> **List of tasks**
1. List every number written in digits in the text about the shopping trip, along with what each one measures or counts.
2. According to the text about the shopping trip, what did the parking ticket man say was stuck in his printer?
─── Document excerpt
We needed some chocolate chips; we needed a pizza tray. Now. These were the reasons I had to fire up the ole' Volvo engine and venture out into the world, driving on the wrong side of the road. Well, to me anyways.
We made it safely to our destination and acquired the goods. *ahem* Acquired them legally, that is, what were you thinking?!?
There were a couple of disagreements over who should carry the size 5 child's coat, and an accusation (while hungry) from the little one that I, "hurt her eyebrows." erm....
After a bit of dilly-dallying with good intentions (buying presents for little bundles of joy who will be arriving soon), we made it back out to the parking lot to where the nice parking ticket man was standing next to my car. He was busy poking at buttons on his machine when I said hello. He apologized, then after a few moments told me: "The paper is stuck in my printer. You will get away before I can give you a ticket." This sounded very racy and illegal to me, so I asked for further clarification. He said that I was not going to get a ticket....which was especially nice because it would have put me back a hefty 30 pounds sterling (obviously I should have inserted another 40 pence into the meter.)
──────
─── Dataset
## MgIr2O6 (P-421m)
r2SCAN results
electronic density of states near the Fermi level (within about 0.4 eV): 0.540 states/eV per atom
ΔE vs. P42/mnm order: 73.99 meV/atom

## Mo3NbSe7Te (P3m1), +2% biaxial strain parallel to (0001)
r2SCAN-L results
remark: doubtful: the average over energy may be far from the value at the Fermi level itself, and can even change the other way
electronic density of states near the Fermi level (within about 0.4 eV): 0.254 states/eV per atom

## HfMo2Si8Ti (P2)
WC results
electronic density of states near the Fermi level (within about 0.4 eV): 0.351 states/eV per atom

## CoGeSi (Pnma), -2% [010] uniaxial strain
N12 results
electronic density of states near the Fermi level (within about 0.4 eV): 0.553 states/eV per atom
energy relative to the unstrained structure: 2.030 meV/atom
uniaxial stress (tension positive): -1.877 GPa

## C12H16Cl2AgN4O2 (P-1)
r2SCAN+D3(BJ) results
remark: doubtful: a missing or small moment may come from starting with too little spin, or none
electronic density of states near the Fermi level (within about 0.4 eV): 0.073 states/eV per atom

## AlIn5P3Sb3 (Amm2), under uniaxial strain of +2.4% in the [010] direction, other dimensions fixed
HSE06 results
electronic density of states near the Fermi level (within about 0.4 eV): 0.303 states/eV per atom
energy relative to the unstrained structure: 5.259 meV/atom
uniaxial stress (tension positive): 2.842 GPa

## CoNi4PtW6 (Amm2), -1.5% biaxial strain parallel to (100)
OFR2 results
electronic density of states near the Fermi level (within about 0.4 eV): 0.777 states/eV per atom
energy relative to the unstrained structure: 12.17 meV/atom
mean biaxial stress (tension positive): -9.774 GPa

## C2HfV2 (Imm2)
PBEsol results
electronic density of states near the Fermi level (within about 0.4 eV): 0.591 states/eV per atom
ΔE vs. Immm order: 174.8 meV/atom

## PtSe6Te2Zr3 (P3m1), at p = 4.5 GPa
rev-vdW-DF2 results
electronic density of states near the Fermi level (within about 0.4 eV): 0.287 states/eV per atom

## AlC2Hf7N2 (Pmm2)
BEEF-vdW results
electronic density of states near the Fermi level (within about 0.4 eV): 0.496 states/eV per atom

## Al3Cu6NbTi2 (P4/mmm)
r2SCAN results
electronic density of states near the Fermi level (within about 0.4 eV): 0.471 states/eV per atom
spin polarization near the Fermi level: 11.59 %
max. atomic spin moment ms: 0.759 μB

## MoNb2TaW12 (Fmmm), at p = 4 GPa
BEEF-vdW results
electronic density of states near the Fermi level (within about 0.4 eV): 0.431 states/eV per atom

## Co3NiS4Se4 (C2/m)
MS-PBEl results
electronic density of states near the Fermi level (within about 0.4 eV): 0.479 states/eV per atom

## AlPu3 (P4mm), +1.2% biaxial strain parallel to (001)
r2SCAN results
electronic density of states near the Fermi level (within about 0.4 eV): 1.337 states/eV per atom
max. atomic spin moment ms: 4.484 μB

## W2Co4CuNi (P4/nmm)
r2SCAN results
electronic density of states near the Fermi level (within about 0.4 eV): 0.823 states/eV per atom

## CrNi6W (Pmm2), -1% [010] uniaxial strain
vdW-DF2 results
electronic density of states near the Fermi level (within about 0.4 eV): 0.910 states/eV per atom
max. atomic spin moment ms: 1.134 μB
{"formula": "orthorhombic ordered AlP0.8Sb0.2", "sg": "Imm2", "xc": "mTASK", "theoretical bandgap energy [eV]": 1.46}
{"formula": "tetragonal NaAlSe2", "sg": "I4/mcm", "case": "(100) face, thickness t = 15.1 Å", "xc": "HSE06 hybrid DFT", "theoretical bandgap energy [eV]": 3.28}
{"formula": "monoclinic KAuI4", "sg": "P2_1/c", "xc": "HISS", "theoretical bandgap energy [eV]": 1.37}
{"formula": "Ta6Al7", "case": "(10-11) slab, thickness: approx. 13 Å", "xc": "HISS", "theoretical bandgap energy [eV]": 0.00}
{"formula": "rhombohedral In2S2Se", "sg": "R-3m", "xc": "r2SCAN+D4", "theoretical bandgap energy [eV]": 0.72}
{"formula": "tetragonal Sr4PbSe5", "sg": "I4/m", "case": "(100) face, thickness t = 9.8 Å", "xc": "DFT (PBEsol)", "theoretical bandgap energy [eV]": 2.05}
{"formula": "YSc4AlN6", "sg": "C2/m", "case": "(100) surface, 14.2 Å film", "xc": "rev-vdW-DF2", "remark": "doubtful: the cell's symmetry or starting geometry may have kept it from a lower structure", "theoretical bandgap energy [eV]": 0.00}
{"formula": "Ta6FeIr", "sg": "Pm-3", "xc": "r2SCAN+rVV10", "theoretical bandgap energy [eV]": 0.00}
{"formula": "tetragonal Co2PtNi2Al5", "sg": "P4/mmm", "xc": "HSE06 hybrid DFT", "theoretical bandgap energy [eV]": 0.00}
{"formula": "orthorhombic MnFe3Co2", "sg": "Cmmm", "case": "(010) face, thickness t = 11.9 Å", "xc": "HSEsol", "theoretical bandgap energy [eV]": 0.00}
{"formula": "rhombohedral BeZn4S5", "sg": "R3m", "case": "(11-20) face, thickness t = 3.7 Å", "xc": "DFT (PBEsol)", "theoretical bandgap energy [eV]": 3.13}
{"formula": "orthorhombic CdSnO3", "sg": "Pnma", "expt.": "band gap = 3.0 eV (powder)", "xc": "HSE06 hybrid DFT", "theoretical bandgap energy [eV]": 2.61}
{"formula": "LaIrZn", "sg": "Pnma", "xc": "HSE03", "theoretical bandgap energy [eV]": 0.00}
{"formula": "tetragonal FrCdP", "sg": "P4/nmm", "case": "(100) face, thickness t = 9.0 Å", "xc": "HSE06 hybrid DFT", "theoretical bandgap energy [eV]": 0.79}
{"formula": "orthorhombic WP2", "sg": "Cmc2_1", "expt.": "band gap = 0 eV (a metal, no gap)", "xc": "HSE06 hybrid DFT", "theoretical bandgap energy [eV]": 0.00}
{"formula": "tetragonal Li2RaGeSe4", "sg": "I-42m", "case": "(100) face, thickness t = 3.5 Å", "xc": "HSE06 hybrid DFT", "theoretical bandgap energy [eV]": 2.59}
{"formula": "Cd3SeTe2", "sg": "Cc", "case": "(010) surface, 20.2 Å film", "xc": "HISS", "theoretical bandgap energy [eV]": 2.06}
{"formula": "orthorhombic WMo2Si6", "sg": "Fmmm", "case": "(010) face, thickness t = 7.8 Å", "xc": "DFT-LDA", "theoretical bandgap energy [eV]": 0.00}
{"formula": "monoclinic LiRuO3", "sg": "P2_1/m", "case": "(001) face, thickness t = 14.2 Å", "xc": "HSE06 hybrid DFT", "theoretical bandgap energy [eV]": 0.00}
{"formula": "trigonal InAl3N2P2", "sg": "P3m1", "case": "(11-20) face, thickness t = 5.3 Å", "xc": "HSEsol", "theoretical bandgap energy [eV]": 1.66}
{"formula": "tetragonal Ir3Rh5", "sg": "P4/mmm", "case": "(110) face, thickness t = 7.6 Å", "xc": "DFT (PBEsol)", "theoretical bandgap energy [eV]": 0.00}
{"formula": "C15 TaV2", "sg": "Fd-3m", "expt.": "band gap = 0 eV (C-15, a metal, no gap)", "xc": "HSE06 hybrid DFT", "theoretical bandgap energy [eV]": 0.00}
{"formula": "MgZnGa", "sg": "C2/m", "xc": "HSE06 hybrid DFT", "theoretical bandgap energy [eV]": 0.00}
{"formula": "orthorhombic Sc5BiSe4", "sg": "Immm", "case": "(100) face, thickness t = 7.8 Å", "xc": "HSEsol", "theoretical bandgap energy [eV]": 0.00}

DFT results

Formula & Symmetry & Case & Method & Remark & Result \\
\hline
MoReS3Se & P3m1 & +3% biaxial strain in the (0001) plane, other dimensions held & r²SCAN & - & density of states within about 0.2 eV of the Fermi level 0.579 states/eV per atom \\
monoclinic Ni$_{3}$Pd$_{2}$CoFe$_{2}$ & C2/m, #12 & - & EAM (force field) & without LO-TO splitting & highest zone-center phonon 286 cm-1 \\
──────
> **List of answers**
1.
5: the size of the child's coat
30: pounds sterling, the cost of the parking ticket
40: pence, the further amount that should have gone into the meter

2. The paper.